» **TASK REQUIREMENTS**
Copy out all the lines in the records that include the word "stress".

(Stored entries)
"""

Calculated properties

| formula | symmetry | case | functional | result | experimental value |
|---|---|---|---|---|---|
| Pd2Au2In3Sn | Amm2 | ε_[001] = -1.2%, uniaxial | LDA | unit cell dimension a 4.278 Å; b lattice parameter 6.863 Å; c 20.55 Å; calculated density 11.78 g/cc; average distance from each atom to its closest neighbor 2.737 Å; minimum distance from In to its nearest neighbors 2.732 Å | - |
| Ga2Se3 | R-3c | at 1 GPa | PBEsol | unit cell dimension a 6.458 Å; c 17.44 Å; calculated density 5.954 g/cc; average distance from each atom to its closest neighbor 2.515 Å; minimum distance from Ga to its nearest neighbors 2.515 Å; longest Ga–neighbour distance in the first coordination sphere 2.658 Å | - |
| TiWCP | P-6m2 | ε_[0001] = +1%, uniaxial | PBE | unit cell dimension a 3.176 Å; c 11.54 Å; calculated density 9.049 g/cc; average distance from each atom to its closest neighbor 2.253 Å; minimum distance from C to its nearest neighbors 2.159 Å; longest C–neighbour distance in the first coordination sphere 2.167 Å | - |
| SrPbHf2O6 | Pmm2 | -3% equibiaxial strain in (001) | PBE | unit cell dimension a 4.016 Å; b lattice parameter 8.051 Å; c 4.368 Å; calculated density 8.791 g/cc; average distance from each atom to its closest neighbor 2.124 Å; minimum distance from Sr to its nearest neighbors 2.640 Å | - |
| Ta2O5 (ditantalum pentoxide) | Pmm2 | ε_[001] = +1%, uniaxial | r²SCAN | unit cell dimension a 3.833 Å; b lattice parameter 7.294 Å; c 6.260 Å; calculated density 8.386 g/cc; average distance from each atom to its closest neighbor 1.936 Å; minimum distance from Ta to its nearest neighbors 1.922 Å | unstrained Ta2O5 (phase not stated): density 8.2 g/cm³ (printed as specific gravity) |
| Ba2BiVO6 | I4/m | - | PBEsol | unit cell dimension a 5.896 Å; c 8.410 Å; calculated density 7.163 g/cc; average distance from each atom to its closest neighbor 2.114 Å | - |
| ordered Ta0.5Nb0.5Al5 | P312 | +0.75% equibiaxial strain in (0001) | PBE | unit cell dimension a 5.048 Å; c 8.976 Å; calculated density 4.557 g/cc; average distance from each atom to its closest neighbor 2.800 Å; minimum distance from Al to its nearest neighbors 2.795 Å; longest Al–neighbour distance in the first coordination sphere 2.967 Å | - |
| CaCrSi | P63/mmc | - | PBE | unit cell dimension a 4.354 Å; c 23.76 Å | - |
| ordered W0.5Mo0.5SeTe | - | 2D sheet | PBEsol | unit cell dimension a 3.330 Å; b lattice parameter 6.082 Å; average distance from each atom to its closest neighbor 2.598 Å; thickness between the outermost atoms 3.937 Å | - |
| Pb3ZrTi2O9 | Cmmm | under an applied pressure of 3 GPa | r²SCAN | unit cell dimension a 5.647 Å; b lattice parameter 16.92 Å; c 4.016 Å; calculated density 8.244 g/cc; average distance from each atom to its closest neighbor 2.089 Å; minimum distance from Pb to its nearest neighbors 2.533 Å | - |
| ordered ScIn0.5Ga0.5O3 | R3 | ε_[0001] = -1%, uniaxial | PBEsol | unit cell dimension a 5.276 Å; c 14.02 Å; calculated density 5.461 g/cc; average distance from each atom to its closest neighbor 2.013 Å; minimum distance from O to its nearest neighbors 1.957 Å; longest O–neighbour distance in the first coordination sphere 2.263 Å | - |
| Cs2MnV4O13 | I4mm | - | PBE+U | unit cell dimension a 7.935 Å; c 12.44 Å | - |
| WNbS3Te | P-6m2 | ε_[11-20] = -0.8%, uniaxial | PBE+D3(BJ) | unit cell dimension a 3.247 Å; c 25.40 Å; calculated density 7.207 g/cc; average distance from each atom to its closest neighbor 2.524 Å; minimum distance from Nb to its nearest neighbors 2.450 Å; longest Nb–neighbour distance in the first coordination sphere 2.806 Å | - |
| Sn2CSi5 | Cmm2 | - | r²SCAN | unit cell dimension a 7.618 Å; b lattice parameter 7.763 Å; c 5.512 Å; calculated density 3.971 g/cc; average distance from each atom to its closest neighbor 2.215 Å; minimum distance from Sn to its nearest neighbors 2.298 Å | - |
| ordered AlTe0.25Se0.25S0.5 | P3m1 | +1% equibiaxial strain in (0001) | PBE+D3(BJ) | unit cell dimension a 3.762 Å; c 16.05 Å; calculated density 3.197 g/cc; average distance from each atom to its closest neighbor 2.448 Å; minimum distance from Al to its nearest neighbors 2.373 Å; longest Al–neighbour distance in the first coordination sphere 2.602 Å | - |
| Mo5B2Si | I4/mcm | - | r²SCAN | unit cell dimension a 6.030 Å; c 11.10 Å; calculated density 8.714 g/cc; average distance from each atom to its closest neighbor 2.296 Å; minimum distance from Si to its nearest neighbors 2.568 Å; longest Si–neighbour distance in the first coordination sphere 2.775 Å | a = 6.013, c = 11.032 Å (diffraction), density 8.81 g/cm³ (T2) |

"""
"""

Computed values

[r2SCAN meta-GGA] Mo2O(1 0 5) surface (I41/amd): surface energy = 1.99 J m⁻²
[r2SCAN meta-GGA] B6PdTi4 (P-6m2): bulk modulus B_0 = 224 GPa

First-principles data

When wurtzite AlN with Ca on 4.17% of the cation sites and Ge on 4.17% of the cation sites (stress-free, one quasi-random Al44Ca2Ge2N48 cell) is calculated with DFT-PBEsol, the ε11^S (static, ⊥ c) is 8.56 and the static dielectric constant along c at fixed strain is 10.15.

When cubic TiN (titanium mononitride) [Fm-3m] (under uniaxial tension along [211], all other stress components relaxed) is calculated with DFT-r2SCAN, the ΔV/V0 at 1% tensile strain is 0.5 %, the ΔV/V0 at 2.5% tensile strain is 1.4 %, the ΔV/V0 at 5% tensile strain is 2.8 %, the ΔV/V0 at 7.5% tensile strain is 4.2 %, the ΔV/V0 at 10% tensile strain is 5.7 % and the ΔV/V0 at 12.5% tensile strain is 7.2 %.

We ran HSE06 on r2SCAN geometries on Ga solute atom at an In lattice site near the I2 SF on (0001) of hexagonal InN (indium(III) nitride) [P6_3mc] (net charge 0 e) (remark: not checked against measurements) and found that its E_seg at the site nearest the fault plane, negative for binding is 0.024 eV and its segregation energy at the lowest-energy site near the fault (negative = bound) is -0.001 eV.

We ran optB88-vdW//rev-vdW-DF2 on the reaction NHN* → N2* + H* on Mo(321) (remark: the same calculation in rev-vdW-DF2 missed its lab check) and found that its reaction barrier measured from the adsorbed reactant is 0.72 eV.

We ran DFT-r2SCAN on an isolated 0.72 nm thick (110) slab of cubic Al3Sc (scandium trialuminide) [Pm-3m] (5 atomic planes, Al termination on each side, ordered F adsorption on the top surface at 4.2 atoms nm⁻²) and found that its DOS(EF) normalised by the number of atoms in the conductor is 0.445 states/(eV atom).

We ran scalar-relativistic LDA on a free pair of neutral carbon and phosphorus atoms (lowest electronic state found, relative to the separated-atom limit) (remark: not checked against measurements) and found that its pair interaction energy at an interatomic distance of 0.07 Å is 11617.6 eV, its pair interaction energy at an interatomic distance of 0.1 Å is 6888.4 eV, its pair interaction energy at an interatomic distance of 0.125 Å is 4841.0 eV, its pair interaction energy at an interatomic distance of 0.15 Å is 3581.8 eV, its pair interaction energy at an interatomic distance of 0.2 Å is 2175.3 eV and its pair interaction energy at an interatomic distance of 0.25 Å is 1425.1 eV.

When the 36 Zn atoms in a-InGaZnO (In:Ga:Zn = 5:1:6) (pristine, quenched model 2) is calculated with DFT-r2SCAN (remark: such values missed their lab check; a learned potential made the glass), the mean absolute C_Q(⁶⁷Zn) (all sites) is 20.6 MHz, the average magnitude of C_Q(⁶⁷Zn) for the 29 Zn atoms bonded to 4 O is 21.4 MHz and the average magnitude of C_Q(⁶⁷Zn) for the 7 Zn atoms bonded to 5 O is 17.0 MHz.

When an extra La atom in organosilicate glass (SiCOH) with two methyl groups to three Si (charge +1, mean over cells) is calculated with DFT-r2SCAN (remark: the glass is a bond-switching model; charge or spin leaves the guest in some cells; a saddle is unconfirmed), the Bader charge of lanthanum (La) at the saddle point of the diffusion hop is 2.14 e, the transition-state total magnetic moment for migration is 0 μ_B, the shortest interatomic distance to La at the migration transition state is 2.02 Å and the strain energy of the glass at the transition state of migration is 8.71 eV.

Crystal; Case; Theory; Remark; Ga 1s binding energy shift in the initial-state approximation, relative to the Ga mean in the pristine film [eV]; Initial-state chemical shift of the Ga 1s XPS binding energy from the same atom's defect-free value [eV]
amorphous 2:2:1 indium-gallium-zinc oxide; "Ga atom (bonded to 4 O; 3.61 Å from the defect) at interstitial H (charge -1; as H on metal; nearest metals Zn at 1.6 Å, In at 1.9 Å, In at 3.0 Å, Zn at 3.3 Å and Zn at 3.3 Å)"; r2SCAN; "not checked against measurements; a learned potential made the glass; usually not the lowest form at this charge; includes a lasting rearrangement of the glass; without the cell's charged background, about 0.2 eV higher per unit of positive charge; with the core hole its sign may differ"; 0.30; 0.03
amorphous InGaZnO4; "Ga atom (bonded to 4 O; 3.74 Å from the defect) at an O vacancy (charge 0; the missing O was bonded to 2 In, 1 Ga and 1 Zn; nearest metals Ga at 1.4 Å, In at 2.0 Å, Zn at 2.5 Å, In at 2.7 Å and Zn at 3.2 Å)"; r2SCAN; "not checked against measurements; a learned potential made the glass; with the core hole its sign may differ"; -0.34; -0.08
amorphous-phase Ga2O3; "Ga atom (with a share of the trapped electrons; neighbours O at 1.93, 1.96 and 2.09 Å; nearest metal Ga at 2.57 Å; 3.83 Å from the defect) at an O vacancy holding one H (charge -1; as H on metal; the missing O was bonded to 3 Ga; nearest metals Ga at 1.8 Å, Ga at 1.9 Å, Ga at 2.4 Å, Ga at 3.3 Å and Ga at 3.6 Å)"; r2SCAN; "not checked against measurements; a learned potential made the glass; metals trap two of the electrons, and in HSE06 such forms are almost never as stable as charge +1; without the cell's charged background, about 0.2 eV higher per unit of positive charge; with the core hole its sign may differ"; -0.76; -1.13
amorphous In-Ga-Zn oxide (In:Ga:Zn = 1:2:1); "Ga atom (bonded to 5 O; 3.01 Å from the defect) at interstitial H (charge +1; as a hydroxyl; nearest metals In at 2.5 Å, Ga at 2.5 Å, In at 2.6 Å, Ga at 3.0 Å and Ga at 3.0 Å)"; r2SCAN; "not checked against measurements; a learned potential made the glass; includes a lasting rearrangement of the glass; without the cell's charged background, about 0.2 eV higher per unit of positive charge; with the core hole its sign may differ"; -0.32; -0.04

"""

» **RESULT OF THIS EXERCISE**
When wurtzite AlN with Ca on 4.17% of the cation sites and Ge on 4.17% of the cation sites (stress-free, one quasi-random Al44Ca2Ge2N48 cell) is calculated with DFT-PBEsol, the ε11^S (static, ⊥ c) is 8.56 and the static dielectric constant along c at fixed strain is 10.15.
When cubic TiN (titanium mononitride) [Fm-3m] (under uniaxial tension along [211], all other stress components relaxed) is calculated with DFT-r2SCAN, the ΔV/V0 at 1% tensile strain is 0.5 %, the ΔV/V0 at 2.5% tensile strain is 1.4 %, the ΔV/V0 at 5% tensile strain is 2.8 %, the ΔV/V0 at 7.5% tensile strain is 4.2 %, the ΔV/V0 at 10% tensile strain is 5.7 % and the ΔV/V0 at 12.5% tensile strain is 7.2 %.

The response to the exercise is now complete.